He said the situation has been confronting for Ms Aslan’s daughters.
“They’re so upset, shocked,” he said.
“Suddenly having their mum on TV … being [promoted] as a member of [an] organisation which in Australia [is] also outlawed … suddenly [promoted] like a terrorist, this is terrible, I wish our government [would] do something here.”
Claims other Kurdish Australians detained
Mr Kahraman said he was concerned for Ms Aslan’s welfare.
“We don’t know what’s going to happen to Lenna … whether she’s going to stay in jail for a long time,” he said.
He also claimed that other members of Australia’s Kurdish community have also been detained by Turkish authorities in the past six years.

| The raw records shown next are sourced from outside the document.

Computed values

phosphosilicate glass with one P to eight Si (modelled as Si32P4O74), one Kr atom, at one cell's bottleneck, in a ring of 11 Si, 1 P and 12 O atoms, centred 2.07 Å from the nearest atom of the undisturbed glass, closest contact Kr to O 2.65 Å
functional: r2SCAN+rVV10
remark: the glass is a bond-switching model
length of the hop over the barrier: 8.6 Å
largest net move of an atom of the glass in the hop over the barrier: 0.1 Å
barrier of that single hop from its shallower side (at coarser settings): 1.63 eV
barrier of that single hop from its deeper side (at coarser settings): 1.75 eV

glassy Al2SiO5, one H2O molecule, at one cell's bottleneck, centred 1.8 Å from the nearest atom of the undisturbed glass, closest contact H to O 1.56 Å
functional: r2SCAN+rVV10
remark: a learned potential made the glass; bonds of the glass change; for the intact gas, which may also react with the glass
length of the hop over the barrier: 1.2 Å
largest net move of an atom of the glass in the hop over the barrier: 1.1 Å
barrier of that single hop from its shallower side (at coarser settings): 0.19 eV
barrier of that single hop from its deeper side (at coarser settings): 1.39 eV

organosilicate glass (SiCOH) with two methyl groups to three Si (modelled as Si27C18O45H54), one Ne atom, at one cell's bottleneck, centred 1.65 Å from the nearest atom of the undisturbed glass, closest contact Ne to H 2.28 Å
functional: r2SCAN+rVV10
remark: the glass is a bond-switching model; the top is approximate, as no saddle converged
length of the hop over the barrier: 2.7 Å
largest net move of an atom of the glass in the hop over the barrier: 0.7 Å
barrier of that single hop from its shallower side (at coarser settings): 0.00 eV
barrier of that single hop from its deeper side (at coarser settings): 0.11 eV

compacted amorphous SiO2, one Ar atom, at one cell's bottleneck, in a ring of 10 Si and 10 O atoms, centred 1.99 Å from the nearest atom of the undisturbed glass, closest contact Ar to O 2.53 Å
functional: r2SCAN+rVV10
remark: the glass is a bond-switching model
length of the hop over the barrier: 5.4 Å
largest net move of an atom of the glass in the hop over the barrier: 0.3 Å
barrier of that single hop from its shallower side (at coarser settings): 1.44 eV
barrier of that single hop from its deeper side (at coarser settings): 2.29 eV

hydrogenated amorphous silicon carbonitride (a-SiCN:H, 21 at.% H, Si46N32C26H28 cell), one Ne atom, at one cell's bottleneck, in a ring of 9 Si, 4 C and 5 N atoms, centred 1.45 Å from the nearest atom of the undisturbed glass, closest contact Ne to H 1.82 Å
functional: r2SCAN+rVV10
remark: the glass is a bond-switching model
length of the hop over the barrier: 5.7 Å
largest net move of an atom of the glass in the hop over the barrier: 0.2 Å
barrier of that single hop from its shallower side (at coarser settings): 0.85 eV
barrier of that single hop from its deeper side (at coarser settings): 1.13 eV

hydrogenated amorphous carbon (a-C:H, 36 at.% H, C96H54 cell), one HF molecule, at one cell's bottleneck, in a ring of 27 C atoms, centred 1.53 Å from the nearest atom of the undisturbed glass, closest contact H to H 1.69 Å
functional: r2SCAN+rVV10
remark: the glass is a bond-switching model
length of the hop over the barrier: 3.9 Å
largest net move of an atom of the glass in the hop over the barrier: 0.5 Å
barrier of that single hop from its shallower side (at coarser settings): 0.48 eV
barrier of that single hop from its deeper side (at coarser settings): 0.87 eV

glassy ZrO2, one N2 molecule, at one cell's bottleneck, in a ring of 5 Zr and 5 O atoms, centred 1.2 Å from the nearest atom of the undisturbed glass, closest contact N to O 2.25 Å
functional: r2SCAN+rVV10
remark: a learned potential made the glass; bonds of the glass change; for the intact gas, which may also react with the glass; a lower path may be missing
length of the hop over the barrier: 3.4 Å
largest net move of an atom of the glass in the hop over the barrier: 1.5 Å
barrier of that single hop from its shallower side (at coarser settings): 1.05 eV
barrier of that single hop from its deeper side (at coarser settings): 2.33 eV

a-SiC:H with 42 at.% H (modeled as Si40C44H60), one HF molecule, at one cell's bottleneck, centred 1.13 Å from the nearest atom of the undisturbed glass, closest contact H to H 1.68 Å
functional: r2SCAN+rVV10
remark: the glass is a bond-switching model
length of the hop over the barrier: 0.8 Å
largest net move of an atom of the glass in the hop over the barrier: 0.4 Å
barrier of that single hop from its shallower side (at coarser settings): 0.00 eV
barrier of that single hop from its deeper side (at coarser settings): 0.07 eV

glassy Si4O5N2, one HF molecule, at one cell's bottleneck, in a ring of 6 Si, 1 N and 5 O atoms, centred 2.11 Å from the nearest atom of the undisturbed glass, closest contact H to O 1.55 Å
functional: r2SCAN+rVV10
remark: a learned potential made the glass; for the intact gas, which may also react with the glass
length of the hop over the barrier: 4.0 Å
largest net move of an atom of the glass in the hop over the barrier: 0.1 Å
barrier of that single hop from its shallower side (at coarser settings): 0.82 eV
barrier of that single hop from its deeper side (at coarser settings): 0.86 eV

amorphous silicon oxycarbide with 9% C and no H (modelled as Si42C10O64), one H2 molecule, at one cell's bottleneck, in a ring of 9 Si and 9 O atoms, centred 2.41 Å from the nearest atom of the undisturbed glass, closest contact H to O 2.11 Å
functional: r2SCAN+rVV10
remark: the glass is a bond-switching model
length of the hop over the barrier: 5.4 Å
largest net move of an atom of the glass in the hop over the barrier: 0.0 Å
barrier of that single hop from its shallower side (at coarser settings): 0.21 eV
barrier of that single hop from its deeper side (at coarser settings): 0.24 eV

B- and P-doped silica glass with B:P:Si = 3:2:14 (simulated as Si28B6P4O75), one Ne atom, at one cell's bottleneck, in a ring of 7 Si, 1 B, 3 P and 11 O atoms, centred 2.42 Å from the nearest atom of the undisturbed glass, closest contact Ne to O 2.53 Å
functional: r2SCAN+rVV10
remark: the glass is a bond-switching model
length of the hop over the barrier: 4.1 Å
largest net move of an atom of the glass in the hop over the barrier: 0.3 Å
barrier of that single hop from its shallower side (at coarser settings): 0.18 eV
barrier of that single hop from its deeper side (at coarser settings): 0.29 eV

glassy Si3N4, one Ne atom, at one cell's bottleneck, in a ring of 5 Si and 5 N atoms, centred 1.18 Å from the nearest atom of the undisturbed glass, closest contact Ne to N 2.20 Å
functional: r2SCAN+rVV10
remark: a learned potential made the glass; bonds of the glass change
length of the hop over the barrier: 3.9 Å
largest net move of an atom of the glass in the hop over the barrier: 0.2 Å
barrier of that single hop from its shallower side (at coarser settings): 1.37 eV
barrier of that single hop from its deeper side (at coarser settings): 1.63 eV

“Some of them keep it silent, government could arrest them for a couple of days, give their passport back,” Mr Kahraman said.

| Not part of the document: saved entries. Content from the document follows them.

Computed values

Crystal; Symmetry; System; Theory; Remark; Result; observed
CsH2PO4; P21; -; DFT (r2SCAN); -; "electronic permittivity 2.31; ionic permittivity 3.46; refractive index 1.52; birefringence 0.025; reflectance below the gap 0.043; electronic polarisability 8.53 Å³ per formula unit"; CsH2PO4 (P21/m): refractive index = 1.508 (at 589 nm, least principal value, optical microscopy)
lanthanum zinc nitride LaZn₃N₃; P6₃/mmc; -; DFT (r2SCAN); without LO-TO splitting; top optical phonon 663 cm⁻¹; -
BaFeTeO₆; P312; -; r2SCAN+U; Force constants that were fitted to randomly displaced supercells do give a clearly imaginary mode, which these waves may have missed; "rms displacement along one axis at 298 K (Ba) 0.099 Å; rms displacement along one axis at 298 K (Fe) 0.081 Å; rms displacement along one axis at 298 K (Te) 0.076 Å; rms displacement along one axis at 298 K (O) 0.101 Å"; -
SrBiFeTiO₆; R3; temp. 300 K; r2SCAN+U; -; "frequency below which heat is carried in 100 nm grains (50%) 60 cm-1; frequency below which heat is carried in 100 nm grains (90%) 248 cm-1"; -
zirconium palladium arsenide Zr₃Pd₄As₄; Pm; conduction electrons; HSE06 + SOC; -; "Seebeck coefficient at 600 K (doping 1e+18 per cm³) -4 μV/K; Seebeck coefficient at 600 K (doping 1e+19 per cm³) -4 μV/K; Seebeck coefficient at 600 K (doping 1e+20 per cm³) -7 μV/K; Seebeck coefficient at 600 K (doping 1e+21 per cm³) -23 μV/K"; -
ordered Cd₀.₂₅Zn₀.₇₅Se; P4̄m2; holes; HSE06 + SOC; -; "Seebeck coefficient at 900 K (doping 1e+18 per cm³) 661 μV/K; Seebeck coefficient at 900 K (doping 1e+19 per cm³) 464 μV/K; Seebeck coefficient at 900 K (doping 1e+20 per cm³) 272 μV/K; Seebeck coefficient at 900 K (doping 1e+21 per cm³) 111 μV/K"; -
YNiSb; F-43m; electrons; HSE06 + SOC; -; "Seebeck coefficient at 600 K (doping 1e+18 per cm³) -78 μV/K; Seebeck coefficient at 600 K (doping 1e+19 per cm³) -414 μV/K; Seebeck coefficient at 600 K (doping 1e+20 per cm³) -267 μV/K; Seebeck coefficient at 600 K (doping 1e+21 per cm³) -93 μV/K"; -
PrBi₂O₄I; P4/mmm; -; DFT (r2SCAN); -; "highest phonon frequency 531 cm-1; mean phonon frequency 236 cm-1; Debye temperature of the mean phonon frequency 453 K; widest phonon gap 0 cm-1; zero point energy 43.9 meV/atom; isochoric specific heat at 298 K 0.232 J/(g K)"; -
strontium hafnium zirconium oxide Sr₄Hf₃ZrO₁₂; P1̄; conduction electrons; HSE06 + SOC; -; "Seebeck coefficient at 300 K (doping 1e+18 per cm³) -472 μV/K; Seebeck coefficient at 300 K (doping 1e+19 per cm³) -283 μV/K; Seebeck coefficient at 300 K (doping 1e+20 per cm³) -140 μV/K; Seebeck coefficient at 300 K (doping 1e+21 per cm³) -54 μV/K"; -
Ca₄As₂S; I4̄2d; temp. 600 K; DFT (r2SCAN); -; "cubic forces at classical thermal displacements percent of harmonic 24; four phonon percent of heat carrying phonons scattering 26; tunnelling percent of conductivity 38"; -
barium nitride BaN; C2/m; -; r2SCAN+rVV10 and HSE06; -; highest polar longitudinal frequency 433 cm-1; -
MgZn2WN4; I-42m; at 300 K; DFT (r2SCAN); -; "lattice thermal conductivity (a) 37 W/(m K); lattice thermal conductivity (b) 37 W/(m K); lattice thermal conductivity (c) 41 W/(m K)"; -
YRhSi; Pnma; -; DFT (r2SCAN); -; "rms displacement at 298 K (Y, a) 0.073 Å; rms displacement at 298 K (Y, b) 0.078 Å; rms displacement at 298 K (Y, c) 0.075 Å; rms displacement at 298 K (Rh, a) 0.073 Å; rms displacement at 298 K (Rh, b) 0.070 Å; rms displacement at 298 K (Rh, c) 0.078 Å"; -
Na₃BS₃; C2/c; -; DFT (r2SCAN); -; "nearest neighbours (B–S) 1.83 Å; nearest neighbours (Na–S) 2.77 Å"; -
AgInGeSe₄; I4̄; -; r2SCAN+rVV10; -; "rms displacement at 298 K (Ag, c) 0.162 Å; rms displacement at 298 K (Ag, perpendicular to c) 0.153 Å; rms displacement at 298 K (In, c) 0.116 Å; rms displacement at 298 K (In, perpendicular to c) 0.123 Å; rms displacement at 298 K (Ge, c) 0.104 Å; rms displacement at 298 K (Ge, perpendicular to c) 0.105 Å"; -
RuB2-type OsB₂; -; -; HSE06 + SOC; -; "undoped carriers of each sign (300 K) 4.1e+21 per cm³; undoped carriers of each sign (600 K) 4.1e+21 per cm³; undoped carriers of each sign (900 K) 4.2e+21 per cm³"; -
Bi₂O₂Se; I4/mmm; O 1s core-level photoemission; hybrid DFT (HSE06); -; binding energy from the valence band top 528.05 eV; -
ordered Ba₀.₅Ca₀.₅O₂; P1̄; conduction electrons; HSE06 + SOC; -; "Seebeck coefficient at 600 K (doping 1e+18 per cm³) -567 μV/K; Seebeck coefficient at 600 K (doping 1e+19 per cm³) -370 μV/K; Seebeck coefficient at 600 K (doping 1e+20 per cm³) -185 μV/K; Seebeck coefficient at 600 K (doping 1e+21 per cm³) -67 μV/K"; -
BaBiO(AsO₄); P1̄; temp. 300 K; DFT (r2SCAN); -; "frequency below which heat is carried in 100 nm grains (50%) 42 cm-1; frequency below which heat is carried in 100 nm grains (90%) 347 cm-1"; -
strontium niobium vanadium oxide SrNb₂V₂O₁₁; Cm; O 1s core-level photoemission, reference: IrO2, in space group 136; DFT (r2SCAN); -; "binding energy from the valence band top 527.84 eV; binding energy shift -2.16 eV; initial state part of the shift -3.34 eV; screening part of the shift 1.18 eV"; -
wurtzite-stannite Cu₂ZnGeS₄; -; -; DFT (r2SCAN); signs depend on the cell's orientation; "Pockels coefficient (r33) -3.90 pm/V; Pockels coefficient (r23) 1.75 pm/V; Pockels coefficient (r42) 1.12 pm/V; Pockels coefficient (r51) 0.43 pm/V; Pockels coefficient (r13) 0.10 pm/V"; -
jadeite (NaAlSi2O6); C2/c; at 600 K; DFT (r2SCAN); -; "lattice thermal conductivity 4.7 W/(m K); isotopically pure lattice thermal conductivity 4.7 W/(m K); lattice thermal conductivity in 100 nm grains 4.0 W/(m K); lattice thermal diffusivity 1.3 mm²/s; isochoric heat capacity 3.56 MJ/(m³ K); heat capacity weighted anharmonic linewidth percent of frequency 3.1"; -
indium aluminum oxide InAlO₃; Pnma; conduction electrons; HSE06 + SOC; -; "highest power factor over relaxation time (300 K) 2.3 ×10¹⁰ W/(m K² s); highest power factor over relaxation time (600 K) 6.3 ×10¹⁰ W/(m K² s); highest power factor over relaxation time (900 K) 11 ×10¹⁰ W/(m K² s)"; -
Au₃SbS₃; R3c; conduction electrons; HSE06 + SOC; -; "Seebeck coefficient at 300 K (doping 1e+18 per cm³) -530 μV/K; Seebeck coefficient at 300 K (doping 1e+19 per cm³) -334 μV/K; Seebeck coefficient at 300 K (doping 1e+20 per cm³) -155 μV/K; Seebeck coefficient at 300 K (doping 1e+21 per cm³) -38 μV/K"; -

“Some of them [had their] passport … confiscated for four months, six months,” he said.
“If I go … today [to] Türkiye, same thing can happen to me, you’ll see me on news, they will say, ‘Oh, we arrest a member of Kurdistan Workers’ Party’,” he said.
“This is [an] ongoing pressure on [the] Kurdish community, who [are] living in diaspora.”
Kurds account for about 18 per cent of the Turkish population and the community is concentrated in eastern and south-eastern Türkiye, as well as northern Iraq and Syria.
The “complicated” history of the ethnic group dates back to World War II and the Ottoman empire, according to Professor Amin Saikal, a middle east analyst at the Australian National University and the University of Western Australia.
Professor Saikal said that during the conflict, Britain promised the Kurds an independent state but reneged after the war.
“If the British had to fulfil their promise, then they would have to really carve out independent Kurdistan out of three countries,” he said. “And probably the British decided not to go ahead with it.”
The Kurdistan Workers’ Party (PKK) was founded in 1979 with the intention of pursuing autonomy and possibly independence from Türkiye.
The group has fought a long-running insurgency against the country, in which an estimated 40,000 people have been killed.
Professor Saikal said that in recent years, Turkish authorities had tightened control over the country’s Kurdish population.
The Department of Foreign Affairs and Trade said it was providing consular assistance to Ms Aslan.
“Owing to our privacy obligations we are unable to provide further comment,” a spokesman said.